In parallel to performing, and a continuing career as a novelist, the success of the Postcards film made Fisher an in-demand Hollywood screenwriter. This was largely “polishing” – for payment but without credit – scripts attributed to other hands. A comprehensive list of these screenplays is inherently difficult to compile, but her uncredited work is acknowledged to be seen in Hook (1991), Sister Act (1992), The Wedding Singer (1998) and several Star Wars films in which she did not appear.

She did receive credit for her episode of Star Wars creator George Lucas’ Young Indiana Jones television series. (It depicted the teenage Indiana’s affair with Mata Hari, was directed by Nicolas Roeg, and is as odd as that description makes it sound.)

In 2001, she wrote and received credit for the screenplay for These Old Broads, a celebration of women in Hollywood in the generation above her. It starred Shirley MacLaine (who had played Suzanne’s mother in Postcards from the Edge) and Elizabeth Taylor, the woman for whom her father, Eddie Fisher, left her mother in 1959.

Her most recent book, The Princess Diarist, published in November this year, was a volume based on diaries she had kept while making Star Wars. Witty and emotionally complex, it provoked headlines by confirming longstanding rumours about her on-set affair with Harrison Ford, and was accompanied by an international signing tour, from which she was returning when she was taken ill.

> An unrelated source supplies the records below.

| Compound | Space group | System | Method | Remark | Result |
|---|---|---|---|---|---|
| amorphous indium gallium oxide with an atomic In:Ga ratio of 1:1 | - | O atom (neighbours In at 2.02 Å (which has 6 O), In at 2.15 Å (7 O), In at 2.16 Å (5 O), In at 2.30 Å (4 O); 3.28 Å from the defect) at an O vacancy holding one H (charge -1; as H on metal; the missing O was bonded to 3 In and 1 Ga; nearest metals In at 2.0 Å, Ga at 2.1 Å, In at 2.2 Å, In at 2.4 Å and Ga at 3.2 Å) | HSE06 ΔSCF on r²SCAN geometries | not checked against measurements; a learned potential made the glass; it may ionize in a larger cell; metals trap two of the electrons, and in HSE06 such forms are almost never as stable as charge +1; without the cell's charged background, about 0.2 eV higher per unit of positive charge | core-electron binding energy shift ΔCEBE of O 1s from the O mean in the defect-free film -0.80 eV |
| a-InGaZnO4 (low density, 5.53 g/cc) | - | O atom (neighbours Ga at 1.84 Å (which has 4 O), Zn at 1.96 Å (4 O), In at 2.16 Å (5 O), Zn at 2.18 Å (5 O)), defect-free, melt-quenched sample 6 | r²SCAN ΔSCF | not checked against measurements; a learned potential made the glass | core-electron binding energy shift ΔCEBE of O 1s from the O mean in the defect-free film 0.22 eV |
| clean (-111) face of HfO2 in the monoclinic phase | - | O atom (in C5H7O2; bonded to C, and to Hf of the surface; one of 2 alike) of reacted acetylacetone (enol) (split into C5H7O2 (on Hf) and H (on O)), adsorbate coverage of 0.76 per nm² | PBEsol ΔSCF on r²SCAN+rVV10 geometries | not checked against measurements; other products may be lower | O 1s BE shift (ref. C-bonded O in Hacac gas) -0.45 eV |
| amorphous indium zinc oxide with an atomic In:Zn ratio of 1:3 | - | O atom (neighbours Zn at 1.91 Å (which has 4 O), Zn at 2.06 Å (5 O), Zn at 2.08 Å (4 O), In at 2.15 Å (5 O)), defect-free, melt-quenched sample 1 | r²SCAN ΔSCF | not checked against measurements; a learned potential made the glass | core-electron binding energy shift ΔCEBE of O 1s from the O mean in the defect-free film -0.29 eV |
| Si(001) channel with Al-doped HfO2/SiO2 as gate dielectric | - | O atom (bonded to 2 Si at 1.60 to 1.67 Å with an angle of 137°; 3.2 Å from the defect's centre; 1.0 Å into the amorphous SiO2 from the Si/SiO2 interface at the channel's lower face) at a Si dangling bond (backed by three Si) (charge -1; 0.4 Å into the Si from the Si/SiO2 interface at the channel's lower face) in a stack | PBEsol ΔSCF on HSE06 geometries | atoms' shifts narrowly missed their lab check; one small model of the interface | O 1s core-level shift relative to the mean binding energy inside the defect-free amorphous SiO2 on the channel's upper face -1.06 eV; initial-state part of the O 1s shift (relative to the mean line inside the amorphous SiO2 on the channel's upper face without the defect) -0.24 eV; final-state (screening) part of the O 1s shift (relative to the mean line inside the amorphous SiO2 on the channel's upper face without the defect) -0.82 eV |
| wurtzite AlN | P6_3mc, #186 | nearest-neighbor O_N–v_Al pair, charge -2, atom: O with 3 Al at 1.81 to 1.82 Å, part of the defect | HSE06 ΔSCF on r²SCAN geometries | such values missed their lab check | O 1s core-level binding energy shift relative to substitutional O on the N site in charge state +1 -2.52 eV |
| amorphous In-Ga-Zn oxide (In:Ga:Zn = 2:1:3) | - | O atom (neighbours Ga at 1.87 Å (which has 4 O), Zn at 1.91 Å (5 O), Zn at 2.15 Å (3 O), In at 2.37 Å (5 O); 3.12 Å from the defect) at an O vacancy holding one H (charge -1; as H on metal; the missing O was bonded to 2 In, 1 Ga and 1 Zn; nearest metals In at 2.1 Å, Zn at 2.1 Å, Ga at 2.1 Å, In at 2.2 Å and Zn at 3.3 Å) | r²SCAN ΔSCF | not checked against measurements; a learned potential made the glass; metals trap two of the electrons, and in HSE06 such forms are almost never as stable as charge +1; includes a lasting rearrangement of the glass; without the cell's charged background, about 0.2 eV higher per unit of positive charge | core-electron binding energy shift ΔCEBE of O 1s from the O mean in the defect-free film 0.27 eV |
| zircon-type HfSiO4 | - | B_Si, charge -1, atom: O with 1 B at 1.51 Å and 2 Hf at 2.11 to 2.19 Å, 1.5 Å from the defect | PBEsol ΔSCF on r²SCAN geometries | such values missed their lab check | ΔE_B(O 1s) relative to the perfect crystal -1.01 eV |
| hydroxylated α-Al2O3(0001), with 15.3 bridging OH per nm² | - | O atom (in CH4AlO; bonded to H and Al; accepting an H bond from O) of the adsorbed product of the step O-AlMe2* + H2O → O-AlMe(OH)* + CH4 (earlier: AlMe3 monomer binds at O-H and loses Me as CH4), coverage 0.73 per nm² | HSE06 ΔSCF on r²SCAN+rVV10 geometries | not checked against measurements; the product may have lower forms | O 1s CLS relative to O coordinated to 2 H in an isolated H2O molecule -4.73 eV |
| bixbyite In2O3 | Ia-3, #206 | nearest-neighbor Ga_In–H_i pair, charge +1, on the In site with 6 O at 2.13 to 2.23 Å, atom: O with 1 H at 0.99 Å, 3 In at 2.19 to 2.24 Å and 1 O at 2.57 Å, 1.0 Å from the defect | PBEsol ΔSCF on r²SCAN geometries | such values missed their lab check | ΔE_B(O 1s) relative to the perfect crystal 1.95 eV |
| Ga2O3 with an amorphous structure | - | O atom (neighbours Ga at 1.85 Å (which has 5 O), Ga at 1.88 Å (4 O), Ga at 1.90 Å (4 O); 2.42 Å from the defect) at an O vacancy holding one H (charge -1; as H on metal; the missing O was bonded to 4 Ga; nearest metals Ga at 1.9 Å, Ga at 2.1 Å, Ga at 2.2 Å, Ga at 2.3 Å and Ga at 3.2 Å) | LAK ΔSCF on r²SCAN geometries | not checked against measurements; a learned potential made the glass; metals trap two of the electrons, and in HSE06 such forms are almost never as stable as charge +1; without the cell's charged background, about 0.2 eV higher per unit of positive charge | core-electron binding energy shift ΔCEBE of O 1s from the O mean in the defect-free film 0.54 eV |
| α-quartz SiO2 | P3_221, #154 | nearest-neighbor N_O–Sn_Si pair, charge -1, atom: O with 1 Si at 1.59 Å and 1 Sn at 1.96 Å, 2.0 Å from the defect | PBEsol ΔSCF on r²SCAN geometries | such values missed their lab check | ΔE_B(O 1s) relative to the perfect crystal -1.99 eV |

On the London leg of her tour, a friend of mine found himself roughly in the middle of the long, long queue of people wanting a few moments with her. As his turn approached, she shot him a wicked look: “I’ll do you before my break,” she said. “And then during my break, I’ll do you. A girl has to relax somehow.” My friend – not easily embarrassed and far from a blushing novitiate – turned crimson and was reduced to monosyllables, to Fisher’s great, cackling delight. She then posed with him for a picture in which both are beaming. Like a Colette or even an Anaïs Nin, her public life had become as much her art form as her performances and writing.

It is her writing that should be a lasting memorial. Others could perhaps have played Princess Leia nearly as well, but only Carrie Fisher could have written Postcards from the Edge or her one-woman show and subsequent memoir Wishful Drinking. The next few days will be filled with tributes to her, including this one, but all will be insufficient. No one else will ever write about Carrie Fisher as well as she wrote about herself.